Background
I’ve been looking into the new Microsoft Synchronization Framework, specifically, providers for databases.
Visual Studio 2008 has a new project item type, “Local Database Cache”, not to be confused with “Local Database” which is for the SQL Server Compact edition database synchronization. The compact database doesn’t allow foreign key relationships; therefore, it doesn’t suit my needs. While Microsoft is working on a designer for an Express edition, I plug on.
The data that is retrieved from the master table needs to be retrieved in an order that doesn’t violate foreign key constraints. The understanding is that we are working down the happy path of software development. The Synchronization Framework will handle the cases where there are errors due to other issues that don’t involve the order of the data retrieved.
The purpose of this article is to provide a way of sorting database tables based on the foreign key relationships that exist within the database.
Sorting Algorithm
The following is part of the AdventureWorks sample database from Microsoft. The diagram shows the basic fields and the foreign key relationships between some of the tables.
After four attempts at trying to sort tables, I came up with an algorithm that I believe works well. It is based on the principle that each table falls into one of the following categories:
- None – The table is not reference by another table and it does not reference another table.
- Referenced By – The table is referenced by another table.
- Both – The table is referenced by tables and references other tables.
- References – The table only references other tables.
• • •
• Action item A: Check each statement against the article on sorting database tables and reply yes or no, quoting the words that decide it: (i) the compact database permits foreign key relationships; (ii) the author arrived at the sorting algorithm after four attempts; (iii) the diagram shows foreign key relationships between all of the tables.
• Action item B: List the names of all the categories into which a table can fall, according to the article on sorting database tables.
• Action item C: Which sample database from Microsoft is partly shown in the article on sorting database tables?
• • •
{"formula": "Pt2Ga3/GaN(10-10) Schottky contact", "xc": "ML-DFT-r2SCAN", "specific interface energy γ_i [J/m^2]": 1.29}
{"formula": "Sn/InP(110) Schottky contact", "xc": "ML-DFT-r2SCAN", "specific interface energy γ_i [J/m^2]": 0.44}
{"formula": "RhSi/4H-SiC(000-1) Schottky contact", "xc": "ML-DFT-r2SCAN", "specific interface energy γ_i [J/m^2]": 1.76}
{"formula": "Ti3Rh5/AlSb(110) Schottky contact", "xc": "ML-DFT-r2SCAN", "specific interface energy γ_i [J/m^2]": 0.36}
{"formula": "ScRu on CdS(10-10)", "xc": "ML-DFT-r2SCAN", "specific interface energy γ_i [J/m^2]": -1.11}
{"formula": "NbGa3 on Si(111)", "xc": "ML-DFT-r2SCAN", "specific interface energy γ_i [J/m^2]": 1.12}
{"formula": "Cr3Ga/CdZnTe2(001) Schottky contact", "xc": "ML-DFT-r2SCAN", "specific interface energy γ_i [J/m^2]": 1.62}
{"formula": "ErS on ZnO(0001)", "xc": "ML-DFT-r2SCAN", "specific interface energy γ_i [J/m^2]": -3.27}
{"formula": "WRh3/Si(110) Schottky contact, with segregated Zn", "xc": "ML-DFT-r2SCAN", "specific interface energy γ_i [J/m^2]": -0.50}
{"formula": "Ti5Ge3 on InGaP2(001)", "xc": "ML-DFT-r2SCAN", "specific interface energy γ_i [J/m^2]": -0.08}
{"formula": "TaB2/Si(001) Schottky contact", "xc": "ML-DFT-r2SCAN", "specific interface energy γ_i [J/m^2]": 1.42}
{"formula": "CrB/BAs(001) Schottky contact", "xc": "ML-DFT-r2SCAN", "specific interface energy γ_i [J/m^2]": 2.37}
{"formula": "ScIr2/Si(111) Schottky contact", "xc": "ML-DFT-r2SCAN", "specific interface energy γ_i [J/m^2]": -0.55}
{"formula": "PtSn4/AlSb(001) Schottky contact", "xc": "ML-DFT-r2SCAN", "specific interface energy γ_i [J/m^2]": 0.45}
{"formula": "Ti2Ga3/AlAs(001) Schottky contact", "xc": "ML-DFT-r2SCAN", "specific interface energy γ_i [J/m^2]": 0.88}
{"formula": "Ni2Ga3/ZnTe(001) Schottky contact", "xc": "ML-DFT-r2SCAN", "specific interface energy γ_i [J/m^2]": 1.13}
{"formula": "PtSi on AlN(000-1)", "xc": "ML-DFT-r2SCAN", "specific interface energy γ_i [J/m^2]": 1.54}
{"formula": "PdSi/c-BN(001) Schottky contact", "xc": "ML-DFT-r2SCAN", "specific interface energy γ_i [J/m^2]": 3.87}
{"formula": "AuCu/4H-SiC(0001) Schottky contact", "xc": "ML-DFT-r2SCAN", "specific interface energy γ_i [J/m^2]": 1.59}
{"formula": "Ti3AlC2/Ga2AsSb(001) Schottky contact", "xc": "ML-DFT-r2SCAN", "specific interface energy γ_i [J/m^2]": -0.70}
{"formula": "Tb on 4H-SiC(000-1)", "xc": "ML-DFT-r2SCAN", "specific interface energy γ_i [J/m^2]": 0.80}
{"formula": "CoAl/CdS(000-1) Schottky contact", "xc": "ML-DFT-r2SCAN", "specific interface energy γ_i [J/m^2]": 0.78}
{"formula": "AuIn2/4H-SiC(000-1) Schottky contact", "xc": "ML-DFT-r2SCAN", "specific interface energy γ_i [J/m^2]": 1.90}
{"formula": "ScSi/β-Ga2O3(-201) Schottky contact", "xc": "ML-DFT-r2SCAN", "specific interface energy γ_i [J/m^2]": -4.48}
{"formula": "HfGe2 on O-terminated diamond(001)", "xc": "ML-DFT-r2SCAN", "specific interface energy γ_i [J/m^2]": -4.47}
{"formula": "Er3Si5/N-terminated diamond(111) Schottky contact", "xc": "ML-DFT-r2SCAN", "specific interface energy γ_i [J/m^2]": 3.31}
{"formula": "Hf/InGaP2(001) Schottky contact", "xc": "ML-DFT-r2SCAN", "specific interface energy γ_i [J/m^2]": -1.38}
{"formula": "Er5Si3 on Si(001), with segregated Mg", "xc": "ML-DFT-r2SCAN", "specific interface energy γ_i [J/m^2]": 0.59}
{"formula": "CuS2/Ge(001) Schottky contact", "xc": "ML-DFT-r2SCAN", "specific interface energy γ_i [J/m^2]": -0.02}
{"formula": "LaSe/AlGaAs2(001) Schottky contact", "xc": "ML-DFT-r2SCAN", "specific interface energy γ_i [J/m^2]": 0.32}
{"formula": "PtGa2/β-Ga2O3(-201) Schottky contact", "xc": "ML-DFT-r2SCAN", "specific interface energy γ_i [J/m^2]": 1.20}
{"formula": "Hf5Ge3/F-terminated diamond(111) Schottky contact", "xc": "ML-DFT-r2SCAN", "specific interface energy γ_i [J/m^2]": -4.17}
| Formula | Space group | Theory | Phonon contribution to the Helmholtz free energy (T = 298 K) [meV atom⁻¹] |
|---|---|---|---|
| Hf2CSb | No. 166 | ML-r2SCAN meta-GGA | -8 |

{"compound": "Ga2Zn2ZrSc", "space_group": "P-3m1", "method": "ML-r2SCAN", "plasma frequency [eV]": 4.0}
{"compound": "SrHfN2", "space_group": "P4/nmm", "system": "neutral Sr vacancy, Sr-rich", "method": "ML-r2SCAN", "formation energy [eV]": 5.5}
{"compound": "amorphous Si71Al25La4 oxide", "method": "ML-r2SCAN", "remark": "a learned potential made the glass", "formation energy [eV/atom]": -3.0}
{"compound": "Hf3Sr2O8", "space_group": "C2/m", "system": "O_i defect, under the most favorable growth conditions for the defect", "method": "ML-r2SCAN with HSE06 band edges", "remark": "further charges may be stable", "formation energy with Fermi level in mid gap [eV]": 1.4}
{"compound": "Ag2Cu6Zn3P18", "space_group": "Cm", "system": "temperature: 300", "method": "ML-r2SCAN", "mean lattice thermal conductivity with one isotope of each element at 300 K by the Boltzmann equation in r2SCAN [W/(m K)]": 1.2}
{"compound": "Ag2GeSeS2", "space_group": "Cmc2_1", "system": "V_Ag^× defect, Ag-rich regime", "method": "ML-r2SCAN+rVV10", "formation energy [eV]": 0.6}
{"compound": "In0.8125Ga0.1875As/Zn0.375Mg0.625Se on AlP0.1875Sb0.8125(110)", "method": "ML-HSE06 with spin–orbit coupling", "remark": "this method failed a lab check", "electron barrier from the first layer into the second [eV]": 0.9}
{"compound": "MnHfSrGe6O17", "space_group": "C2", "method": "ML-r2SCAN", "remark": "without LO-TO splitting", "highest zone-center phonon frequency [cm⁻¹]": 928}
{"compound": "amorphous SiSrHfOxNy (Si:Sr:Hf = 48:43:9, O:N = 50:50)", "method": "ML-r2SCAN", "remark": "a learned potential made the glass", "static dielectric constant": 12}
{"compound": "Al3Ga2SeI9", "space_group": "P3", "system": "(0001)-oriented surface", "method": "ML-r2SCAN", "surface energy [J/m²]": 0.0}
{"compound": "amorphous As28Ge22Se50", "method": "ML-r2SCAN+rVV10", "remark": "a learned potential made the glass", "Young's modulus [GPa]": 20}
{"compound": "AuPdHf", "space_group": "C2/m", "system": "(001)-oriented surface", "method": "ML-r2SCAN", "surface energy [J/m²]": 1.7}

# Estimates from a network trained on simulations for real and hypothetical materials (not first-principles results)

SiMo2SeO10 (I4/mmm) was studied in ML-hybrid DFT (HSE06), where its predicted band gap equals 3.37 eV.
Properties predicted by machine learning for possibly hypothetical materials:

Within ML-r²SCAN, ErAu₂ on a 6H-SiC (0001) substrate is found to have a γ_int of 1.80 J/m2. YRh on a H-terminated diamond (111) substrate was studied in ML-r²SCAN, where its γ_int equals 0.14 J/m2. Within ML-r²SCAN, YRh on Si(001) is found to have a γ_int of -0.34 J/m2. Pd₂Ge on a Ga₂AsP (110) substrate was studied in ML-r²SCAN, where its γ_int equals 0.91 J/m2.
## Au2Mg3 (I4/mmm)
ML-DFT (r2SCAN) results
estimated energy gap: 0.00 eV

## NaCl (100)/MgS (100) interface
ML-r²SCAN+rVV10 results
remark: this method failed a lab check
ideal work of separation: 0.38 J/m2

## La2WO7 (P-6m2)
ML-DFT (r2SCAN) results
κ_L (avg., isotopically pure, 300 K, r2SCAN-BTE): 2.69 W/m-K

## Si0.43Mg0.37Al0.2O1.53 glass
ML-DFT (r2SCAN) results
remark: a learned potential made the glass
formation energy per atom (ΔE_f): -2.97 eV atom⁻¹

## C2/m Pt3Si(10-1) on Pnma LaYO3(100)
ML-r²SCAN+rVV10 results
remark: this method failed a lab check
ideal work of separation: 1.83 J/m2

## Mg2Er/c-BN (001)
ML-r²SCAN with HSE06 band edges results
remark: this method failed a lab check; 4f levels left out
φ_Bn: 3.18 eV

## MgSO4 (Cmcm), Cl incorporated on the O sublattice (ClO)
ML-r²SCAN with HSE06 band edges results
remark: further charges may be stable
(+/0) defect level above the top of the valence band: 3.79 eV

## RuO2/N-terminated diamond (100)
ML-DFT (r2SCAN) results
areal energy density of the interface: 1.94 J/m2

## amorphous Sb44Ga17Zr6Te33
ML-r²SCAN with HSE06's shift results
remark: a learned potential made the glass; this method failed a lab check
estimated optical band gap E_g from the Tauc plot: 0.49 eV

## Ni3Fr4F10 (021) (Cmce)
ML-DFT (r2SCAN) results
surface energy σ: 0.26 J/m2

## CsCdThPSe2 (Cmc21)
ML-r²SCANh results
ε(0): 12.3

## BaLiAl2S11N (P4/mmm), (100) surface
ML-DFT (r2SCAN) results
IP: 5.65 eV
• • •
• Response area A:
(i) No: "The compact database doesn’t allow foreign key relationships"
(ii) Yes: "After four attempts at trying to sort tables, I came up with an algorithm"
(iii) No: "the foreign key relationships between some of the tables"

• Response area B:
- None
- Referenced By
- Both
- References

• Response area C: AdventureWorks